The most-active March cotton contract fell as much as 1.4%, or 1.07 cents to settle at 77.22 cents per pound. The contract traded within a range of 77.20 to 79.39 cents per pound. Prices fell nearly 3.5% in the last three weeks to their lowest level in 6 weeks.

The March cotton contract clocked daily average volume of 21,607 lots, down 2% from a week ago. On the other hand open interest increased by 3.4% w/w at 128,693 lots. (Note: Open interest was available for only two days due to U.S. market closure on Nov 22 for Thanksgiving Day).

Oil prices fell on Friday to their lowest levels in more than a year, deepening a rapid seven-week sell-off that has plunged crude futures deep into a bear market.


WTI has now lost 34 percent of its value from its peak on Oct. 3 to the trough on Friday. Brent has fallen as much as 32 percent.

Falling oil prices also make competing synthetic fibers - which use petroleum - cheaper and potentially dent demand for cotton.

Oil, a major commodity, underpins overall sentiment across the asset class, therefore a fall in oil prices is generally seen impacting the commodities market.

U.S COTTON CROP PROGRESS
According to most recent data released by NASS, the harvest of U.S. cotton as on Nov 18, 2018 reached at 59%, down from 73% in the same period a year ago and 69% of last 5-year average.


The harvest progress is mainly slow in Texas, Georgia, South Carolina and Kansas, according to the report.

The harvest pace in Georgia and South Carolina was mainly hurt by the Hurricane Michael in October, which has not only delayed the harvest, but affected the crop considerably. Texas, largest cotton producing region in U.S. too had witnessed adverse weather conditions during the most part of growth.

U.S WEEKLY EXPORT SALES REPORT
U.S. cotton weekly export sales for the week ended Nov 15 jumped sharply by 182% week-on-week at 236,333 running bales (RBs) for 2018-19 (Aug-Jul) marketing year, while shipment improved by 34% w/w at 156,075 RBs.

Net cancellation too improved as was much lower than recent weeks at 17,300 RBs as against 59,200 RBs a week ago.

Total shipment now reached at 17% at 2.54 million bales (480lb) and outstanding sales totaled at 50.7% at 7.6 million bales. Total commitment for the season 2018-19 now stood at 67.6% at 10.14 million bales.

The pace of weekly export sales was better and what was required to achieve to USDA's target of 15 million bales, however shipment still lagging.

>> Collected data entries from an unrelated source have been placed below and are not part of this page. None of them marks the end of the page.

First-principles data

DFT-PBEsol gives InBiS2 (R3m) a directionally averaged hole effective mass (harmonic mean) of 0.225 m₀, a Voigt–Reuss–Hill shear modulus of 15.23 GPa, a Hill-averaged Young's modulus of 39.92 GPa, an elastic modulus C11 of 60.88 GPa and an elastic modulus C12 of 26.24 GPa.
r²SCAN+D3(BJ)-ATM gives MgGeSb2O8 (C2/m) (remark: doubtful) a directionally averaged hole effective mass (harmonic mean) of 1.400 m₀.
r²SCAN+rVV10 predicts that In2ZrBr6 (P-3m1) has a directionally averaged hole effective mass (harmonic mean) of 0.882 m₀.
DFT-PBEsol predicts that SrAs2SeS3 (P1) (remark: doubtful: it relaxed to a cell whose proportions differ from the given one's by over 8%) has a directionally averaged hole effective mass (harmonic mean) of 1.096 m₀, a Voigt–Reuss–Hill shear modulus of 7.53 GPa, a Hill-averaged Young's modulus of 20.07 GPa, a highest zone-center phonon frequency of the computed cell of 396.7 cm-1, an alloy formation enthalpy from the P1 parent compounds SrAs2S4 and SrAs2Se4 of 0.027 meV/atom and a Hill-averaged Poisson ratio of 0.333.
TASK gives GeHfO4 (Cmmm) a directionally averaged hole effective mass (harmonic mean) of 1.676 m₀.
HSE12 gives AgAl2O3Br (Cm) (remark: doubtful) a directionally averaged hole effective mass (harmonic mean) of 0.605 m₀.
DFT-PBEsol predicts that SrLaAgSeTe2 (Cmcm) has a directionally averaged hole effective mass (harmonic mean) of 0.496 m₀, a Voigt–Reuss–Hill shear modulus of 23.13 GPa, a Hill-averaged Young's modulus of 59.03 GPa, a Hill-averaged Poisson ratio of 0.276 and a longitudinal sound velocity v_l (polycrystalline) of 3.442 km/s.
DFT (LDA) gives Ag3In2GaO6 (C2/m) (remark: doubtful) a directionally averaged hole effective mass (harmonic mean) of 0.648 m₀.
mBEEF predicts that CsNaS (R-3m) (remark: doubtful) has a directionally averaged hole effective mass (harmonic mean) of 4.459 m₀.
DFT-PBEsol gives Pb3MgS4 (R-3m) (remark: doubtful: the gap is so narrow that the bands may be inverted) a directionally averaged hole effective mass (harmonic mean) of 0.179 m₀.
DFT (r2SCAN) gives Na3HF2 (P-3m1) (remark: doubtful) a directionally averaged hole effective mass (harmonic mean) of 1.873 m₀.
DFT (LDA) gives Sr6ZrO8 (Fm-3m) (remark: doubtful) a directionally averaged hole effective mass (harmonic mean) of 1.288 m₀.
DFT-PBEsol gives Li2PbGeS3Se (Cm) (remark: doubtful) a directionally averaged hole effective mass (harmonic mean) of 0.703 m₀.
BLYP gives Ca2Cd3ZnO6 (C2) (remark: doubtful) a directionally averaged hole effective mass (harmonic mean) of 2.269 m₀.
DFT (LDA) gives Ca3At2I4 (P-1) a directionally averaged hole effective mass (harmonic mean) of 0.530 m₀, a Voigt–Reuss–Hill shear modulus of 8.70 GPa, a Hill-averaged Young's modulus of 22.09 GPa, a highest zone-center phonon frequency of the computed cell of 219.2 cm-1, an alloy formation enthalpy from the P-3m1 parent compounds CaAt2 and CaI2 of 0.922 meV/atom and a Hill-averaged Poisson ratio of 0.270.
GFN1-xTB (tight binding) gives Ag2ZnCl4 (I-42m) (remark: doubtful) a directionally averaged hole effective mass (harmonic mean) of 2.417 m₀.
DFT-PBEsol predicts that Cu2InGaO4 (P2/m) (remark: doubtful) has a directionally averaged hole effective mass (harmonic mean) of 1.144 m₀.
optB88-vdW gives CaAsPN4 (Cc) a directionally averaged hole effective mass (harmonic mean) of 1.661 m₀.
PBEsol+U predicts that ordered PbHf0.5Ti0.5O3 (Imm2) has a directionally averaged hole effective mass (harmonic mean) of 1.170 m₀.
r²SCAN+D3(BJ) gives Cs2CaI2Cl2 (I4/mmm) a directionally averaged hole effective mass (harmonic mean) of 1.216 m₀ and a highest zone-center phonon frequency of the computed cell of 253.4 cm-1.
DFT (r2SCAN) gives Ba2AlAsO6 (Fm-3m) (remark: doubtful) a directionally averaged hole effective mass (harmonic mean) of 1.054 m₀.
AM05 predicts that ordered GaP0.4As0.6 (Imm2) has a directionally averaged hole effective mass (harmonic mean) of 0.147 m₀.
DFT-PBEsol predicts that NaLaAuAs (F-43m) (remark: doubtful: the gap is so narrow that the bands may be inverted) has a directionally averaged hole effective mass (harmonic mean) of 0.622 m₀.
HSE06+D3(BJ) predicts that VZnBr4 (C2/m) (remark: not the ground state) has a directionally averaged hole effective mass (harmonic mean) of 2.052 m₀, a Voigt–Reuss–Hill shear modulus of 15.20 GPa, a Hill-averaged Young's modulus of 38.59 GPa, a largest atomic spin magnetic moment of 2.693 μB and a Hill-averaged Poisson ratio of 0.269.
DFT-PBEsol predicts that Sr4MgTe5 (R-3m) has a directionally averaged hole effective mass (harmonic mean) of 0.351 m₀, a Voigt–Reuss–Hill shear modulus of 21.07 GPa, a Hill-averaged Young's modulus of 53.34 GPa, an elastic modulus C11 of 61.81 GPa and an elastic modulus C12 of 23.78 GPa.
DFT-PBEsol predicts that ScYO4 (Cm) has a directionally averaged hole effective mass (harmonic mean) of 1.827 m₀, a Voigt–Reuss–Hill shear modulus of 73.30 GPa, a Hill-averaged Young's modulus of 192.3 GPa, a Hill-averaged Poisson ratio of 0.312 and a longitudinal sound velocity v_l (polycrystalline) of 7.513 km/s.
DFT-PBEsol gives ordered Mg0.375Cd0.125Zn0.5S (P3m1) a directionally averaged hole effective mass (harmonic mean) of 0.597 m₀, a Voigt–Reuss–Hill shear modulus of 23.81 GPa, a Hill-averaged Young's modulus of 63.83 GPa, an elastic modulus C11 of 100.6 GPa and an elastic modulus C12 of 52.68 GPa.
DFT (LDA) gives Na2MgBrClI2 (Immm) a directionally averaged hole effective mass (harmonic mean) of 0.934 m₀.
LAK gives SnPbGe2Si8 (P1) a directionally averaged hole effective mass (harmonic mean) of 0.175 m₀.
r²SCAN+D3(BJ)-ATM gives Zn2Sn2GeO8 (C2) (remark: doubtful) a directionally averaged hole effective mass (harmonic mean) of 1.785 m₀.
DFT-PBEsol predicts that AuGaS2 (Cc) has a directionally averaged hole effective mass (harmonic mean) of 0.360 m₀, a Voigt–Reuss–Hill shear modulus of 17.60 GPa, a Hill-averaged Young's modulus of 44.53 GPa, a Hill-averaged Poisson ratio of 0.265 and a longitudinal sound velocity v_l (polycrystalline) of 2.894 km/s.
DFT (LDA) predicts that Li2HF (C2/m) has a directionally averaged hole effective mass (harmonic mean) of 1.370 m₀, a Voigt–Reuss–Hill shear modulus of 50.79 GPa, a Hill-averaged Young's modulus of 118.7 GPa, a highest zone-center phonon frequency of the computed cell of 1023 cm-1, an alloy formation enthalpy from the Fm-3m parent compounds LiF and LiH of 22.48 meV/atom and a Hill-averaged Poisson ratio of 0.168.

The data was supportive for ICE cotton.

CFTC COTTON ON CALL REPORT
On call sales for total contracts for the week ended Nov 16 recorded steep fall thanks to sharp reduction in December. Total on call sales of all contract stood at 12.74 million bales (480lb), down nearly 5% from a week ago. Producers purchase increased a tad at 4.4 million bales. On call sales for active March contract increased by 9% w/w at 4.28 million bales, while producer purchases in the contract was up sharply 34 % w/w at 0.71 million bales.

The total on call sales are considerable higher and may offer support at the lower level, however one should keep a close eye as any more sharp reduction may create bearish opportunity.

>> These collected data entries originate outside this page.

DFT results

compound; symmetry; system; method; remark; result
ordered Hf₀.₅Zr₀.₅O₂; Cmmm; W at an interstitial site (Wᵢ), each chemical potential set to the energy per atom of the pure element; hybrid DFT (HSE06); "a lower state may be missing; a hybrid suits this metal reservoir poorly; not checked against measurements"; "midgap formation energy 2.56 eV; preferred defect charge q with the electron chemical potential at mid-gap 4 e; defect formation energy at the valence band maximum (q = +5) -10.62 eV; defect formation energy at the valence band maximum (q = +4) -8.08 eV; defect formation energy at the valence band maximum (q = +3) -5.14 eV; defect formation energy at the valence band maximum (q = +2) -1.97 eV"
zinc-blende CdTe; F-43m; Au on Cd's site, with the pure elements as reservoirs; hybrid DFT (HSE06); not checked against measurements; "midgap formation energy 1.45 eV; preferred defect charge q with the electron chemical potential at mid-gap -1 e; defect formation energy at the valence band maximum (q = 0) 1.86 eV; defect formation energy at the valence band maximum (q = -1) 2.24 eV"
cubic Y2O3; Ia-3; Ru on Y's site, on the 8a site with 6 O neighbours at a mean 2.28 Å, with the pure elements as reservoirs; r²SCAN with HSE06 band edges; not checked against measurements; "midgap formation energy 8.15 eV; preferred defect charge q with the electron chemical potential at mid-gap 1 e"
wurtzite GaN; P6₃mc; Si-on-Ga substitution (SiGa), each chemical potential set to the energy per atom of the pure element; rev-vdW-DF2 with HSE06 band edges; not checked against measurements; "midgap formation energy -1.77 eV; preferred defect charge q with the electron chemical potential at mid-gap 1 e"
ZnInGaO4; R3m; Au on Zn's site, with the pure elements as reservoirs; r²SCAN with HSE06 band edges; not checked against measurements; "midgap formation energy 4.45 eV; preferred defect charge q with the electron chemical potential at mid-gap 1 e"
Te-I; -; Si on a lattice site (SiTe), each chemical potential set to the energy per atom of the pure element; hybrid DFT (HSE06); "an unsure finite-size correction; not checked against measurements"; "midgap formation energy 0.86 eV; preferred defect charge q with the electron chemical potential at mid-gap -2 e; defect formation energy at the valence band maximum (q = -2) 1.58 eV"
rhombohedral InSe; -; As-on-Se substitution (AsSe), Wyckoff 3a site with 3 In neighbours, mean distance 2.65 Å, chemical potentials set to the elemental phases; hybrid DFT (HSE06); not checked against measurements; "midgap formation energy 1.44 eV; preferred defect charge q with the electron chemical potential at mid-gap -1 e; defect formation energy at the valence band maximum (q = 0) 1.87 eV; defect formation energy at the valence band maximum (q = -1) 2.02 eV"
zincblende GaP; -; As at an interstitial site (Asᵢ), each chemical potential set to the energy per atom of the pure element; rev-vdW-DF2 with HSE06 band edges; "a lower state may be missing; not checked against measurements"; "midgap formation energy 4.02 eV; preferred defect charge q with the electron chemical potential at mid-gap 0.00 e"
ordered Ge₀.₂₅Si₀.₇₅; P4̄m2; Ni-on-Si substitution (NiSi), ordered alloy, Wyckoff position 1c with 4 Si neighbors at an average distance of 2.36 Å, chemical potentials of the pure elements; r²SCAN with HSE06 band edges; not checked against measurements; "midgap formation energy 1.68 eV; preferred defect charge q with the electron chemical potential at mid-gap 0.00 e"
ferroelectric LiTaO₃; R3c; S-on-O substitution (SO), each chemical potential set to the energy per atom of the pure element; hybrid DFT (HSE06); not checked against measurements; "midgap formation energy 4.51 eV; preferred defect charge q with the electron chemical potential at mid-gap 0.00 e; defect formation energy at the valence band maximum (q = +4) -5.58 eV; defect formation energy at the valence band maximum (q = +2) -0.89 eV; defect formation energy at the valence band maximum (q = 0) 4.51 eV"
3C-SiC; F-43m; Gd on Si's site, with the pure elements as reservoirs; rev-vdW-DF2 with HSE06 band edges; "not converged with the cell's size; the guest's 4f shell is frozen; not checked against measurements"; "midgap formation energy 4.93 eV; preferred defect charge q with the electron chemical potential at mid-gap -1 e"
In3AlAs4; P-43m; interstitial O, an ordered alloy, with the pure elements as reservoirs; hybrid DFT (HSE06); "a lower state may be missing; not checked against measurements"; "midgap formation energy -1.65 eV; preferred defect charge q with the electron chemical potential at mid-gap 0.00 e; defect formation energy at the valence band maximum (q = 0) -1.65 eV"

CFTC COMITTMENT OF TRADERS (COT) REPORT
CFTC report was delayed this week due to Federal Holiday and it will be release next week on Nov 26.

CONCLUSION
Downtrend in cotton prices can’t be ruled out as strong sell off in crude oil prices has raised concern about global economic growth and cotton is unlikely to escape as reduction in global demand will certainly keep prices under pressure. However next week will be crucial as U.S. and Chinese presidents will meet at G20 summit and likely to discuss on various issues, including trade war. Any conclusive talks between the two largest economies will provide good support to cotton and push prices higher, however negative result will weigh on prices. Cotton is likely to trade in the range of 76-80 and breakout either side will trigger fresh buying/selling.